The NYC Media Lab’s support of our work via the AI + Local News challenge provided us with the perfect opportunity to transform the probabilistic AI technology underlying SimPPL into a product that can be plugged into journalists' existing workflows. Over the past few months, we built a system that can ingest heterogeneous data from Facebook's CrowdTangle, Twitter's Decahose, and Reddit's Pushshift API to provide systematic insights into audience landscapes on each platform. SimPPL can infer the leaning of content published by a media organization to audit how they shape the public discourse and analyse gaps in coverage for critical topics providing much-needed transparency in public debate. We track custom metrics including multi-platform engagement, enabling local news organizations to personalize their content for existing consumers while improving the diversity of their offerings to reach wider audiences. We leverage probabilistic AI to deliver a customized digital strategy for journalists.

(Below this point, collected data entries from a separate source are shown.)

{"formula": "SrAl₂PbO₆", "sg": "P4/mmm, No. 123", "xc": "MACE-MPA-0 (machine-learned potential)", "frequency of the lowest Γ-point optical mode (negative values denote imaginary frequencies) [1/cm]": -69.88}
{"formula": "MnCoPt4Al2", "sg": "R-3m", "xc": "DFT-PBE", "net magnetic moment μ [Bohr magnetons per atom]": 0.7}
{"formula": "Y₅V₂O₁₂", "sg": "C2/m, No. 12", "xc": "PBE+U", "largest single-site spin moment (m_max) [μ_B]": 0.570}
{"formula": "CuNiSeTe", "sg": "R3m, No. 160", "case": "at 4 gigapascals", "xc": "AM05", "atomic volume [Å^3/atom]": 16}
{"formula": "chalcopyrite-type ZnGeP₂", "case": "+1.5% axial strain in the [001] direction", "xc": "WC", "atomic volume [Å^3/atom]": 20, "experimental value": "unstrained ZnGeP2 (I-42d): volume 20.05 Å³/atom (diffraction)"}
{"formula": "InAlN₂", "sg": "P3m1, No. 156", "case": "-2% equibiaxial strain in (0001)", "xc": "DFT-PBE", "elastic strain energy [meV atom⁻¹]": 10.14, "mean in-plane stress (negative in compression) [GPa]": -6.229}
{"formula": "BaPbTi₂O₆", "sg": "Amm2, No. 38", "xc": "DFT-PBEsol", "frequency of the lowest Γ-point optical mode (negative values denote imaginary frequencies) [1/cm]": 35.33}
{"formula": "Co₃Pt₃Al₂", "sg": "Fmmm, No. 69", "case": "ferromagnetic (001) planes stacked antiferromagnetically", "xc": "DFT-PBEsol", "net magnetic moment μ [Bohr magnetons per atom]": 0.0}
{"formula": "CoPtNi₂Si₄", "sg": "Pm, No. 6", "xc": "GFN1-xTB (tight binding)", "remark": "doubtful: it relaxed to a cell whose proportions differ from the given one's by over 8%", "atomic volume [Å^3/atom]": 14}
{"formula": "ZrPI", "sg": "P3m1, No. 156", "xc": "r²SCAN+rVV10", "atomic volume [Å^3/atom]": 28}
{"formula": "Zr₄CN₃", "sg": "Pm3̄m, No. 221", "case": "-1.2% equibiaxial strain in (001)", "xc": "r²SCAN+D3(BJ)-ATM+SOC", "near-Fermi-level density of states (DOS, window half-width ≈ 0.2 eV) [states/eV per atom]": 0.272}
{"formula": "Zn₂STe", "sg": "P4̄m2, No. 115", "case": "(110) plane strained biaxially by -2.25%, remaining dimensions unchanged", "xc": "PET-OMAD-S (machine-learned potential)", "elastic strain energy [meV atom⁻¹]": 10.22, "mean in-plane stress (negative in compression) [GPa]": -3.273}
{"formula": "Zn₂SeTe", "sg": "R3m, No. 160", "xc": "SevenNet-l3i5 (machine-learned potential)", "frequency of the lowest Γ-point optical mode (negative values denote imaginary frequencies) [1/cm]": 45.71}
{"formula": "NaLi3Fe4O8", "sg": "P-1", "xc": "PBE+U", "a [angstrom]": 5.200, "cell length b [angstrom]": 5.320, "unit cell dimension c [angstrom]": 6.025}
{"formula": "2H-SiC", "sg": "P63mc", "case": "at 10 GPa", "xc": "WC", "relative enthalpy ΔH (vs. zincblende) [meV atom⁻¹]": 4.81}
{"formula": "Na2H8AsPO10", "sg": "Pm", "case": "at 9 GPa", "xc": "DFT-PBEsol", "directional harmonic mean hole mass ⟨1/mh*⟩⁻¹ [m0]": 3.246}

map showing interaction between the news article of interest, the interacting user, and interaction history
Map showing interaction between the news article of interest, the interacting user, and interaction history.

In light of a recent uptick in misinformation, we repurposed our simulation algorithms within SimPPL to model influence operations on social networks, study the content ranking algorithms and their impact on public discourse. Our recent work in collaboration with the Center for Social Media and Politics at NYU and the Torr Vision Group at Oxford was accepted at the AI for Agent-based Models Workshop at one of the top Machine Learning conferences in the world. We are in talks with governmental organizations to employ the social network model in limiting online disinformation and deploying fact-checking interventions.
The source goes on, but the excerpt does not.